Well, that was certainly interesting. Then later on it occurred to me that there's another picture that flashes through my mind from time to time when I think about a particular subject that always depresses me. And I realized that that picture is also somewhat small and dark. So I tried making it brighter and larger and all of a sudden it wasn't depressing any more. In fact, that picture has been associated for me with a feeling and a verbal thought something like ``I'm never going to be able to have that.'' And when I made the picture large and bright there wasn't really any explicit internal verbalization, but the feeling was something like ``Actually, I do know what that experience is like and I have actually had it from time to time and the reality of it is that it's not such a big deal.''
People are very different, so my experience may or may not be useful to someone else. I find that I can usually visualize more easily with my eyes open than closed. (For people who are good at visualizing it's usually the opposite.) And for me, trying hard really gets in the way. If you say to me ``Think of a time when you were really happy'' my mind will almost certainly go blank. It works much better if you ask me ``What's a time when you were really happy?'' or ``Have you ever been really happy in your life?'' (And since I'm a natural counter-exampler, what works best of all with me is to say something like ``Maybe you've never had the experience of being really happy.'')
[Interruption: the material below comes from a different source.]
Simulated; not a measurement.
{"formula": "La3Zn3Ge2SbO14", "space_group": "P321", "property": "orbital make-up of the electronic states", "method": {"name": "r²SCAN, with Löwdin's projections of the states", "program": "our DFT code", "known_error": "In our tests on 61 crystals, our DFT code and VASP agreed within 0.05 eV on a centre and 1 point on a share nine times in ten, but another choice of orbitals often changes a share by 10 to 60% of itself, and typically moves a centre by 0.1 eV, or by 0.3 for an early metal's d and 0.7 for a metal's p."}, "notes": ["Our DFT code projects the states on free atoms' orbitals, made orthogonal by Löwdin's method, and our own script averages over energy, so counts and shares are approximate.", "A shell's centre is the mean energy of the middle 80% of its filled states, over all its element's atoms, and its marks are the means around their 10% and 90% points. Its count includes its share of the bonds, so a formally empty shell has one too.", "What a shell has below the lowest energy that is counted, as in the 2s bands of N, O and F, is left out, so its count can be short.", "In our tests against measurement (in arXiv:1505.05245 and arXiv:2007.11150), r²SCAN put the d states of Zn and Cd 1.6 to 3.2 eV too high.", "Energies are from the valence-band top, and states are counted down to −12 eV, or −17 for Zn 3d, Ge 4s and Sb 5s. A shell may have gaps between its marks, so its centre is a mean and needn't be a level. Weight in a distant band can pull a mark far out, and the centre too.", "The shares of the highest filled and the lowest empty state are means over any states that are degenerate with them. Those within 0.3 eV can differ, since a flatter band nearby can outweigh that state.", "The d shell of La is wide enough to take in part of the neighbours' states, so its weight in the filled states can be too high.", "The f shell of La is empty in the free atom, so its count is mixed in from other states, and its weight in the filled states depends much on the projection.", "r²SCAN puts the empty f levels of La too low, so their share of the lowest empty states can be too high.", "These states are calculated without spin–orbit coupling, which would split Sb 5p.", "The remaining notes are on the crystal's structure and ground state.", "The gap in r²SCAN is typically 20 to 30% too narrow, by our tests."], "caution": "Some of these results are doubtful; see the notes after them.", "values": {"filled_shells": {"La 5d": {"electrons_per_atom": 1.1, "centre_eV": -2.68, "lower_mark_eV": -5.0, "upper_mark_eV": -0.9}, "La 4f": {"electrons_per_atom": 0.2, "centre_eV": -1.83, "lower_mark_eV": -4.4, "upper_mark_eV": -0.4}, "Zn 3d": {"electrons_per_atom": 9.9, "centre_eV": -3.86, "lower_mark_eV": -4.9, "upper_mark_eV": -1.4}, "Ge 4s": {"electrons_per_atom": 0.5, "centre_eV": -6.95, "lower_mark_eV": -7.4, "upper_mark_eV": -5.1}, "Ge 4p": {"electrons_per_atom": 1.0, "centre_eV": -4.08, "lower_mark_eV": -5.0, "upper_mark_eV": -2.5}, "Sb 5s": {"electrons_per_atom": 0.7, "centre_eV": -7.5, "lower_mark_eV": -8.5, "upper_mark_eV": -5.4}, "Sb 5p": {"electrons_per_atom": 1.0, "centre_eV": -4.19, "lower_mark_eV": -5.3, "upper_mark_eV": -2.3}, "O 2p": {"electrons_per_atom": 5.0, "centre_eV": -2.3, "lower_mark_eV": -5.2, "upper_mark_eV": -0.6}}, "shares_within_0.3_eV_of_the_valence_band_top_percent": {"O 2p": 78, "Zn 3d": 17, "La 5d": 2, "La 4f": 1, "the rest": 3}, "shares_within_0.3_eV_of_the_conduction_band_bottom_percent": {"O 2p": 17, "Sb 5s": 10, "La 5d": 8, "Ge 4s": 4, "La 4f": 3, "Ge 4p": 1, "the rest": 58}, "shares_of_the_highest_filled_state_percent": {"O 2p": 76, "Zn 3d": 18, "La 4f": 1, "La 5d": 1, "the rest": 3}, "shares_of_the_lowest_empty_state_percent": {"O 2p": 14, "Sb 5s": 9, "La 5d": 6, "Ge 4s": 4, "La 4f": 2, "the rest": 64}}, "structure": {"cell": {"a": 8.328, "c": 5.238}, "sites": [["La", "3e", 0.4213, 0, 0], ["Zn", "3f", 0.7633, 0, 0.5], ["Ge", "2d", "1/3", "2/3", 0.5502], ["Sb", "1a", 0, 0, 0], ["O", "2d", "1/3", "2/3", 0.2169], ["O", "6g", 0.0837, 0.2238, 0.2192], ["O", "6g", 0.1516, 0.6811, 0.6994]], "relaxed_in": "r²SCAN", "starting_structure": "a measured one from the Crystallography Open Database"}, "ground_state": {"method": "r²SCAN", "program": "our DFT code", "energy_above_hull_meV_per_atom": 3, "magnetic_order": "none"}, "notes_on_the_results": {"notes": ["The rest of the states lies in shells that aren't named, such as most elements' outer s, or in no orbital, as between the atoms. At the conduction-band bottom it is so large that the named shells are a poor description. Most metals' empty p shells aren't projected on, so their neighbours' counts and shares take in part of that weight.", "The remaining notes are on the crystal's structure and ground state.", "The crystal's relaxation began in space group C2 with 23 atoms in the primitive cell, and ended within 0.03 Å of the higher symmetry of space group P321."]}, "run_times": {"this_property": ["Our DFT code, r²SCAN single point with density of states (23 atoms, 80 k-points, 704-point k-mesh for the density of states): 1.8 min on 16 vCPUs (AMD EPYC)."]}}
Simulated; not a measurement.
{"formula": "K4Ac3PuTe8", "space_group": "R-3m", "property": "relaxed structure and formation energy", "method": {"name": "r²SCAN+rVV10", "program": "dft", "known_error": "On compounds of Pa to Cm in our tests, with or without rVV10, it missed over 50 measured formation enthalpies by 0.07 to 0.08 eV per atom and 147 volumes by 2.2% on average."}, "notes": ["A learned potential took the relaxation's first steps, and DFT finished it. No distortion of lower symmetry was looked for, except any that an order of spins or orbitals brings, so the crystal may be unstable against one.", "The values with spin–orbit coupling rest on a further run, with no atom moved and the spins started along c. All the others leave it out. With Pa to Cm we haven't tested the coupling's effect on the formation energy against measurement, and it can differ much between functionals and between programs.", "The hull is built from a list of measured and predicted phases of these elements, in the same method. Most of those were relaxed by a learned potential and then loosely by DFT, which in a few left the potential's cell as it was.", "In our tests the cohesive energies of Th to Cm missed by up to 1 eV per atom.", "The density takes Pu's mass number as 244.", "A label such as K1 counts that element's sites, in the structure's order.", "The formation energy is relative to bcc K, fcc Ac, distorted δ-Pu (not its usual form, antiferromagnetic in r²SCAN+rVV10, unlike the real metal) and trigonal Te.", "Our list of phases has no other structure of this formula, so none was compared.", "A partly filled 5f shell has several states in r²SCAN, and a calculation can end in one that is up to 0.1 eV per atom above the lowest, with another gap and another ranking of the magnetic orders.", "The moments on plutonium are the spins alone, without the orbital moment, which opposes the spin and is usually as large or larger. The real moments on plutonium, and their order, may be quite different, or they may vanish. With five 5f electrons plutonium's real moment is about 1 μB at most, and with six it is zero, so a larger spin here doesn't mean a larger real moment.", "Actinium and plutonium have no stable isotopes, so this crystal is radioactive.", "With moments on an open 5f shell, the gap in r²SCAN+rVV10 was typically one to two thirds of HSE06's in our tests, both without spin–orbit coupling, which may narrow them.", "r²SCAN+rVV10 can choose the wrong magnetic order, or give one to a crystal that really has none."], "caution": "Some of these results are doubtful; see the notes after them.", "structure": {"cell": {"a": 9.529, "c": 24.261}, "sites": [["K", "3a", 0, 0, 0], ["K", "9e", 0.5, 0, 0], ["Ac", "9d", 0.5, 0, 0.5], ["Pu", "3b", 0, 0, 0.5], ["Te", "6c", 0, 0, 0.2434], ["Te", "18h", 0.1608, 0.8392, 0.5741]], "relaxed_in": "r²SCAN+rVV10", "before_relaxation": {"source": "a calculated one from the Alexandria database", "space_group": "R-3m", "cell": {"a": 9.592, "c": 24.715}, "sites": [["K", "3a", 0, 0, 0], ["K", "9e", 0.5, 0, 0], ["Ac", "9d", 0.5, 0, 0.5], ["Pu", "3b", 0, 0, 0.5], ["Te", "6c", 0, 0, 0.2419], ["Te", "18h", 0.1606, 0.8394, 0.5723]]}}, "values": {"formation_energy_eV_per_atom": -1.678, "energy_above_hull_meV_per_atom": 6, "cohesive_energy_eV_per_atom": 4.11, "band_gap_eV": 0.88, "density_g_per_cm3": 5.49, "volume_Å3_per_atom": 39.75, "magnetic_order": "ferromagnetic", "kind_of_order_is_decided_in_this_method": false, "net_moment_μB_per_formula_unit": 5.0, "formation_energy_with_spin_orbit_eV_per_atom": -1.666, "band_gap_with_spin_orbit_eV": 0.8, "dimensions_of_bonding": 3, "is_polar": false, "nearest_neighbours_Å": {"Pu–Te": 3.21, "Ac–Te": 3.32, "K–Te": 3.51}, "neighbours": {"K1": "6 Te at 3.63 Å [KTe₆ octahedron, angles 86 to 94°]", "K2": "6 Te at 3.51 Å [KTe₆ octahedron, angles 82 to 98°]", "Ac": "6 Te (2 at 3.32 and 4 at 3.33 Å) [AcTe₆ octahedron, angles 84 to 96°]", "Pu": "6 Te at 3.21 Å [PuTe₆ octahedron]", "Te1": "3 Ac at 3.32 Å and 3 K at 3.51 Å", "Te2": "1 Pu at 3.21 Å, 2 Ac at 3.33 Å and 3 K (2 at 3.51 and 1 at 3.63 Å)"}, "lowest_mixture_of_other_formulas": [{"formula": "KAcTe2", "space_group": "R-3m", "share_of_atoms": 0.75, "formation_energy_eV_per_atom": -1.76, "structure_is_by_analogy": true}, {"formula": "KPuTe2", "space_group": "R-3m", "share_of_atoms": 0.25, "formation_energy_eV_per_atom": -1.457, "structure_is_from": "Alexandria"}], "energy_above_that_mixture_meV_per_atom": 6}, "notes_on_the_results": {"notes": ["Through its 6 Te, Ac shares edges with 4 Ac and 2 Pu. Through its 6 Te, Pu shares edges with 6 Ac. That count leaves out K.", "The magnetic order is undecided, since the lowest states are too close to rank with confidence. The spins lie 9.5 Å or more apart and hardly couple, so they would be paramagnetic at all but the lowest temperatures.", "Whether the band gap is direct is left open, since the calculated cell is nearly 4 copies of a smaller one, whose bands it folds together."]}, "run_times": {"relaxation_and_ground_state": ["The learned potential PET-OMat, first guess at the structure, which DFT may not use (16 atoms): 7 s on 4 vCPUs (AMD EPYC).", "r²SCAN+rVV10 single point, 2 runs (16 atoms, spin-polarised): 1.8 min (25 k-points, light settings) and 3.1 min (16 k-points) on 4 vCPUs (Intel Xeon).", "r²SCAN+rVV10 single point, 15 runs (spin-polarised): from 34 s (32 atoms, 15 k-points, light settings) to 8.0 min (32 atoms, 32 k-points) on 16 vCPUs, summing to 36 min.", "r²SCAN+rVV10 relaxation, 6 runs (spin-polarised): from 5.2 min (16 atoms, 3×3×3 k-mesh, 8 steps) to 15 min (32 atoms, 36 k-points, 2 steps) on 16 vCPUs, summing to 48 min.", "r²SCAN+rVV10 single point with band energies, 3 runs (16 atoms, spin-polarised): from 80 s (72 k-points, bands at 12 k-points) to 4.5 min (72 k-points, bands at 77 k-points) on 16 vCPUs, summing to 8.2 min.", "r²SCAN+rVV10+SOC single point with band energies (16 atoms, 3×3×3 k-mesh, bands at 14 k-points): 29 min on 16 vCPUs (Intel Xeon).", "Together these used 33 vCPU-hours."]}}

Another thing that I think frequently has gone wrong with my visualizations is that I just didn't find the ``right'' image -- the one that has real impact. For instance, in the motivation strategy one is supposed to visualize what it will look like when the task in question has been completed. Eight years ago, when I went through this during my basic Practitioner Training, I tried to do this for the task of making up an exam. But when I tried to visualize the completed exam I got hung up because I couldn't know what the exam would look like until I actually had it made up. Then the people working with me had me imagine myself in the classroom passing the exam out. But the exercise really didn't seem to have much impact on me, as far as I could tell then.
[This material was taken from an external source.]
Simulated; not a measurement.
{"formula": "Al2SiO", "space_group": "I-42d", "property": "relaxed structure and formation energy", "method": {"name": "r²SCAN", "program": "dft", "known_error": "On compounds other than oxides and halides in our tests, it missed measured formation enthalpies by 0.06 eV per atom and volumes by 1.6% on average. Its competing phases and elements may have used one too. Put on one zero, their energies agreed within 0.13 meV per atom in nine of ten, but about one magnetic run in fifty ended in another state."}, "notes": ["The hull is built from a list of measured and predicted phases of these elements, in the same method. Most of those were relaxed by a learned potential and then loosely by DFT, which in a few left the potential's cell as it was.", "The states at the Fermi level are averaged over about 0.1 eV.", "The formation energy is relative to fcc Al, diamond Si and O₂ molecules.", "Our list of phases has no other structure of this formula, so none was compared."], "caution": "Some of these results are doubtful; see the notes after them.", "structure": {"cell": {"a": 4.881, "c": 10.397}, "sites": [["Al", "8d", 0.3343, 0.25, 0.125], ["Si", "4a", 0, 0, 0], ["O", "4b", 0, 0, 0.5]], "relaxed_in": "r²SCAN", "before_relaxation": {"source": "a guess, made by putting other elements into a known structure and scaling its cell", "space_group": "I-42d", "cell": {"a": 5.211, "c": 9.856}, "sites": [["Al", "8d", 0.1595, 0.25, 0.125], ["Si", "4a", 0, 0, 0], ["O", "4b", 0, 0, 0.5]]}}, "values": {"formation_energy_eV_per_atom": -0.948, "energy_above_hull_meV_per_atom": 430, "cohesive_energy_eV_per_atom": 4.62, "band_gap_eV": 0.0, "states_at_fermi_level_per_eV_per_atom": 0.05, "unenhanced_sommerfeld_coefficient_mJ_per_K2_per_mol_of_atoms": 0.12, "density_g_per_cm3": 2.63, "volume_Å3_per_atom": 15.48, "magnetic_order": "none", "dimensions_of_bonding": 3, "is_polar": false, "nearest_neighbours_Å": {"Al–O": 1.96, "Al–Si": 2.42}, "neighbours": {"Al": "2 O at 1.96 Å (131° apart) and 2 Si at 2.42 Å [AlO₂Si₂, with angles of 95, 104, 109 and 131°]", "Si": "4 Al at 2.42 Å [tetrahedron, angles 107 to 115°]", "O": "4 Al at 1.96 Å [OAl₄ tetrahedron, angles 97 to 116°]"}, "shortest_distances_of_other_pairs_Å": {"Al–Al": 2.93, "Si–Si": 3.57}, "lowest_mixture_of_other_formulas": [{"formula": "Al2O3", "space_group": "R-3c", "share_of_atoms": 0.417, "formation_energy_eV_per_atom": -3.308, "structure_is_from": "the Materials Project"}, {"formula": "Al", "share_of_atoms": 0.333}, {"formula": "Si", "share_of_atoms": 0.25}], "energy_above_that_mixture_meV_per_atom": 430}, "notes_on_the_results": {"notes": ["DFT reaches this structure both by itself and after a learned potential has taken the relaxation's first steps. No distortion of lower symmetry was looked for, except any that an order of spins or orbitals brings, so the crystal may be unstable against one.", "In a separate calculation of its elastic constants at 0 K, a strain lowered the structure's energy, so it came out mechanically unstable. These values are for it undistorted.", "The crystal's relaxation moved far from the starting structure.", "No moments survive from a start with parallel spins.", "It has no gap, as the valence and conduction bands overlap, by at least 0.42 eV.", "Its bands, in r²SCAN, touch or overlap only slightly, and that functional can close a real gap."]}, "run_times": {"relaxation_and_ground_state": ["The learned potential PET-MAD, first guess at the structure, which DFT may not use (8 atoms): 15 s on 4 vCPUs (AMD EPYC).", "r²SCAN single point, 5 runs (8 atoms): from 6 s (75 k-points, spin-polarised) to 10 s (800 k-points) on 4 vCPUs (AMD EPYC), summing to 37 s.", "r²SCAN relaxation, 3 runs (8 atoms): from 6 s (128 k-points, 2 steps) to 13 s (400 k-points, 6 steps) on 4 vCPUs (AMD EPYC), summing to 29 s.", "r²SCAN single point with band energies, 2 runs (8 atoms, 400 k-points): 8 s (bands at 13 k-points) and 13 s (bands at 153 k-points) on 4 vCPUs (AMD EPYC).", "r²SCAN single point with band energies (8 atoms, 400 k-points, bands at 549 k-points): 9 s on 16 vCPUs (AMD EPYC).", "Together these used 9.2 vCPU-minutes."]}}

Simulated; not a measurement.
{"formula": "Eu(SeO3)Br", "space_group": "Pnma", "property": "magnetic ground state among collinear orders", "method": {"name": "r²SCAN", "program": "dft", "known_error": "On compounds whose moments are Eu's in our tests, it told rightly whether a magnet has a net moment or is an antiferromagnet in 40 of 65, gave a net moment to 25 of the 51 antiferromagnets, and gave moments to all 6 that have no magnetic order. Its competing phases and elements may have used any of our builds. Put on one zero, their energies agreed within 0.13 meV per atom in nine of ten, but about one magnetic run in fifty ended in another state."}, "notes": ["The moments are spins alone, and a site's is that within a sphere whose radius is about 0.4 of its atom's shortest bond.", "r²SCAN puts Eu's filled 4f levels too high, which narrows the gap of a compound of divalent Eu or closes it, and its volume can be 5% too small. It also binds trivalent Eu too weakly, by about 0.6 eV for each Eu atom beyond its usual error, in our test against measurement.", "Beside the open 4f shell of trivalent Ce, Eu or Yb, the gap in r²SCAN usually opens at the 4f levels, and was 4 to 8 times too narrow in our tests on five oxides."], "caution": "Some of these results are doubtful; see the notes after them.", "structure": {"cell": {"a": 7.508, "b": 7.079, "c": 9.171}, "sites": [["Eu", "4c", 0.1126, 0.25, 0.0295], ["Se", "4c", 0.2222, 0.25, 0.6352], ["Br", "4c", 0.4644, 0.25, 0.1737], ["O", "4c", 0.2612, 0.25, 0.8156], ["O", "8d", 0.1368, 0.575, 0.0738]], "relaxed_in": "r²SCAN", "starting_structure": "a guess, made by putting other elements into another crystal's structure, and relaxing or resizing it with learned potentials"}, "values": {"magnetic_order": "antiferromagnetic", "kind_of_order_is_decided_in_this_method": false, "net_moment_μB_per_formula_unit": 0.0, "site_moments_μB": {"Eu": [5.98, -5.98], "Br": [0.06, -0.06]}, "list_of_orders": [{"order": "the ground state's order (spins opposed in half of the Eu–Eu pairs at 3.94 Å, none at 5.51 Å and all at 6.36 Å)", "energy_meV_per_magnetic_atom": -15.6}, {"order": "spins opposed in half of the Eu–Eu pairs at 3.94 Å, none at 5.51 Å and none at 6.36 Å", "energy_meV_per_magnetic_atom": -15.3}, {"order": "spins opposed in half of the Eu–Eu pairs at 3.94 Å, all at 5.51 Å and none at 6.36 Å", "energy_meV_per_magnetic_atom": -14.3}, {"order": "spins opposed in half of the Eu–Eu pairs at 3.94 Å, half at 5.51 Å and half at 6.36 Å", "energy_meV_per_magnetic_atom": -14.1}, {"order": "parallel spins", "energy_meV_per_magnetic_atom": 0}, {"order": "spins opposed in all of the Eu–Eu pairs at 3.94 Å, none at 5.51 Å and none at 6.36 Å", "energy_meV_per_magnetic_atom": 2.0}]}, "ground_state": {"method": "r²SCAN", "program": "dft", "energy_above_hull_meV_per_atom": 0}, "notes_on_the_results": {"notes": ["By their coarse meshes of k-points, the list's energies can be several meV off.", "Its Eu has a moment of about 6 μB, which marks it as trivalent, or nearly so. The real trivalent ion has no moment in its ground state, since its orbital moment, which is left out here, cancels its spin. r²SCAN also puts its one empty majority-spin 4f level at or just above the Fermi level, which closes any real gap or makes it far too narrow.", "The magnetic order is undecided, since the states that were compared may fill their orbitals differently. The values are for the one that ends lowest. Spins are opposed in half of the Eu–Eu pairs at 3.96 Å and in none at 5.52 Å. The spins form (011) layers 2.5 to 3.1 Å apart, two up and two down.", "This is the lowest state found from 12 collinear starts. The list's distances and energies, per Eu, are from rougher runs with fewer k-points, on the structure relaxed from parallel spins. With the two compared states relaxed and with the full k-points, this state lies 20 meV per Eu below parallel spins. The list leaves out further states, from −13.0 up.", "In our runs on such 4f spins, the parallel order and the best opposed one mostly lie within a few meV, so a difference this large probably comes from another filling of the 4f orbitals. So the order is in doubt.", "In its magnetic order, a distortion strains the crystal by up to 0.2% and shifts atoms by up to 0.03 Å, which is averaged out in the structure that is given."]}}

At least a year later, I had just finished typing up an exam and I laid the typed copy on my desk and looked at it with a feeling of satisfaction and relief that it was finally done. And then I realized: Bingo! That was the image I needed for my motivation strategy: the image of the exam typed up and lying on my desk ready to be run off. And I was looking at the exam from just far enough away that I didn't need to see the individual questions.
In the training last summer we went through an exercise that approached motivation in a different way. I imagined myself in a situation in which I am very unmotivated, namely making phone calls to get information from people. Then I imagined myself about to grade a set of exams, which is something I don't procrastinate about even though I don't like it. And what I realized was that in the first case, my gaze was wandering all around my apartment, whereas in the second case my focus zeroed right in on the stack of exams and stayed there. I can't report yet on whether I can successfully use that idea to stop procrastinating about things.
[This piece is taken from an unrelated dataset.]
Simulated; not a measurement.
{"formula": "Tc2P3", "space_group": "C2/m", "property": "Seebeck coefficient against doping and temperature", "of": {"carriers": "electrons"}, "method": {"name": "Boltzmann equation at a constant relaxation time, on HSE06's bands with spin–orbit coupling, as our own script fitted them to its levels and r²SCAN's", "program": "The DFT code and BoltzTraP2 26.3.1", "known_error": "In our tests on five undoped semimetals at 300 K, it had the wrong sign in two, and missed the measured coefficients by 8 to 79 μV/K, while it gave another, Fe₂VAl, a false gap of about 1 eV. In later tests with the DFT code on ScAs and WSi₂, whose bands overlap by over 1 eV, it had the right signs, and missed their small coefficients by up to 7 μV/K. Our only test on a doped crystal whose bands overlap by over 0.1 eV in r²SCAN was Cu₃SbSe₄, which is really a semiconductor, and there it missed measured coefficients by up to 370 μV/K."}, "notes": ["Each mass is that of one parabolic band with as many electrons and the same conductivity or Seebeck coefficient. Those are of the electrons alone, and count the undoped crystal's own among them. The Seebeck mass is null where no such band was found.", "The values without an axis are for grains of all orientations side by side. In so low a symmetry the axes are the conductivity's principal ones, which are found anew at each doping and temperature.", "While one sign of carrier conducts, the coefficient depends on how the relaxation time changes with energy, and not on its length. The second set of values has scattering in proportion to the density of states, which in doped crystals missed measurements by more, nearly always falling short, and sometimes had the wrong sign. Among undoped semimetals it had the measured sign in CoSi, NbP, NbAs, TaAs and ScAs, but on r²SCAN's bands not in Fe₂VAl.", "Doping only moves the Fermi level in the static crystal's bands, which is crude at 10²¹ per cm³. Phonon drag and polarons are left out, and whether the crystal can be so doped or so heated isn't calculated."], "caution": "Some of these results are doubtful; see the notes after them.", "structure": {"cell": {"a": 12.337, "b": 3.11, "c": 9.012, "beta": 123.94}, "sites": [["Tc", "4i", 0.1337, 0, 0.3548], ["Tc", "4i", 0.2498, 0, 0.1366], ["P", "4i", 0.0896, 0, 0.8228], ["P", "4i", 0.3895, 0, 0.4604], ["P", "4i", 0.402, 0, 0.8705]], "relaxed_in": "r²SCAN", "starting_structure": "a calculated one from the Materials Project"}, "values": {"net_doping_per_cm3": [1e+18, 1e+19, 1e+20, 1e+21], "seebeck_coefficient_microvolt_per_K": {"300 K": [2, 2, 2, 3], "600 K": [4, 4, 4, 3], "900 K": [5, 5, 4, 2]}, "seebeck_coefficient_with_scattering_by_density_of_states_microvolt_per_K": {"300 K": [11, 11, 13, 14], "600 K": [11, 11, 12, 14], "900 K": [8, 8, 8, 12]}, "seebeck_coefficient_by_axis_microvolt_per_K": {"best conducting": {"300 K": [1, 1, 1, 0], "600 K": [-1, -1, -1, -1], "900 K": [-2, -2, -2, -4]}, "second": {"300 K": [3, 3, 4, 7], "600 K": [9, 9, 9, 10], "900 K": [14, 14, 14, 12]}, "third": {"300 K": [6, 6, 6, 6], "600 K": [11, 11, 11, 8], "900 K": [14, 14, 13, 7]}}, "conductivity_over_relaxation_time_1e18_per_ohm_m_s": {"300 K": [170, 170, 170, 160], "600 K": [170, 170, 170, 160], "900 K": [170, 170, 170, 160]}, "conductivity_over_relaxation_time_by_axis_1e18_per_ohm_m_s": {"best conducting": {"300 K": [290, 290, 290, 290], "600 K": [290, 290, 290, 290], "900 K": [290, 290, 290, 290]}, "second": {"300 K": [140, 140, 140, 130], "600 K": [140, 140, 140, 130], "900 K": [140, 140, 140, 140]}, "third": {"300 K": [69, 69, 68, 65], "600 K": [69, 69, 69, 66], "900 K": [71, 71, 70, 68]}}, "undoped_seebeck_coefficient_microvolt_per_K": {"300 K": 2, "600 K": 4, "900 K": 5}, "undoped_seebeck_coefficient_with_scattering_by_density_of_states_microvolt_per_K": {"300 K": 11, "600 K": 11, "900 K": 7}, "undoped_seebeck_coefficient_by_axis_microvolt_per_K": {"best conducting": {"300 K": 1, "600 K": -1, "900 K": -2}, "second": {"300 K": 3, "600 K": 9, "900 K": 14}, "third": {"300 K": 6, "600 K": 11, "900 K": 14}}, "undoped_conductivity_over_relaxation_time_1e18_per_ohm_m_s": {"300 K": 170, "600 K": 170, "900 K": 170}, "undoped_conductivity_over_relaxation_time_by_axis_1e18_per_ohm_m_s": {"best conducting": {"300 K": 290, "600 K": 290, "900 K": 290}, "second": {"300 K": 140, "600 K": 140, "900 K": 140}, "third": {"300 K": 69, "600 K": 69, "900 K": 71}}, "undoped_carriers_of_each_sign_per_cm3": {"300 K": 5.6e+21, "600 K": 5.6e+21, "900 K": 5.6e+21}, "fermi_level_above_the_conduction_band_bottom_eV": {"300 K": [1.33, 1.33, 1.34, 1.41], "600 K": [1.33, 1.33, 1.34, 1.4], "900 K": [1.33, 1.33, 1.34, 1.4]}, "conductivity_mass_in_electron_masses": {"300 K": [2.0, 2.0, 2.0, 2.2], "600 K": [2.0, 2.0, 2.0, 2.1], "900 K": [2.0, 2.0, 2.0, 2.1]}, "seebeck_mass_in_electron_masses": {"300 K": [null, null, null, null], "600 K": [0.34, 0.34, 0.35, 0.46], "900 K": [0.36, 0.36, 0.38, 0.55]}, "overlap_of_these_bands_eV": 2.5}, "ground_state": {"method": "r²SCAN", "program": "dft", "energy_above_hull_meV_per_atom": 0, "magnetic_order": "none"}, "notes_on_the_results": {"notes": ["The bands are r²SCAN's, corrected by a fit to HSE06's own levels at 61 k-points. Near the edges the fit misses a point that is left out of it by about 18 meV, on average.", "The bands have an overlap of 2.50 eV, against an overlap of 1.94 eV in r²SCAN with spin–orbit coupling. A narrow gap or an overlap can change much with the method, and these results with it. HSE06 was made self-consistent on a thin k-mesh, which can widen a narrow gap by about 0.05 eV.", "Within 0.3 eV of their bottom, the conduction bands have minima at the zone-boundary point k = (1, 0, −0.5) (one valley). Here k is in the reciprocal axes of the conventional cell. Valleys with a barrier of under 15 meV between them count as one.", "BoltzTraP2 interpolated the bands from 610 k-points that symmetry leaves distinct, and misses further points in and around the overlap by about 5 meV.", "If the real crystal has a gap, even HSE06 may leave it too narrow or closed, since the structure was relaxed without one, which can move the bonds that set it.", "The undoped crystal's own electrons and holes change the coefficient by 10 μV/K or more up to 10²¹ per cm³ at 300 K, up to 10²¹ at 600 K and up to 10²¹ at 900 K, and the second set's often at heavier doping and lower temperature too. Those values, of which some even have their sign reversed, hang on the overlap, and on giving electrons and holes the same relaxation time.", "The undoped values hang on the overlap, and the coefficient above all on the assumption that electrons and holes have the same relaxation time.", "No doping that was calculated gives the coefficient the carriers' own sign, so they have no power factor."]}, "run_times": {"this_property": ["r²SCAN+SOC single point with band energies, 8 runs (10 atoms, 400 k-points): from 18 s (bands at 85 k-points) to 47 s (bands at 130 k-points) on 16 vCPUs (AMD EPYC), summing to 4.5 min.", "Gaussian-process model of a hybrid's correction to the bands, 4 runs: 1 to 2 s each on 4 vCPUs, summing to 5 s.", "HSE06+SOC single point with band energies, 3 runs (10 atoms, 36 k-points, light settings): from 1.7 min to 2.0 min (both of those: bands at 15 k-points) on 16 vCPUs (AMD EPYC), summing to 5.6 min.", "BoltzTraP2, band interpolation and Boltzmann transport (10 atoms, 16 bands, 610 irreducible k-points): 20 s on 4 vCPUs (AMD EPYC).", "BoltzTraP2, band interpolation and search for valleys (10 atoms, 16 bands, 610 irreducible k-points): 9 s on 4 vCPUs (AMD EPYC).", "Together these used 2.7 vCPU-hours."]}}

Later on this summer when we learned the Forgiveness Pattern, I had no sense of any distinction of size or brightness between remembering a person I had been able to forgive and one I was not able to forgive. But what struck me was that when I thought of the person I could not forgive I had an image of her face, whereas the image of the other person was full body and farther away from me. Changing this (plus the other steps in the pattern) seemed to work to enable me to forgive the person I wanted to.
So if you can't see submodality distinctions, one possibility is that you're just looking for the wrong ones. Even if you can't really ``see'' your pictures, I think if you start recalling a lot of different situations that you have contrasting feelings about, you'll eventually notice some pattern in the quality of those vaguely sensed images.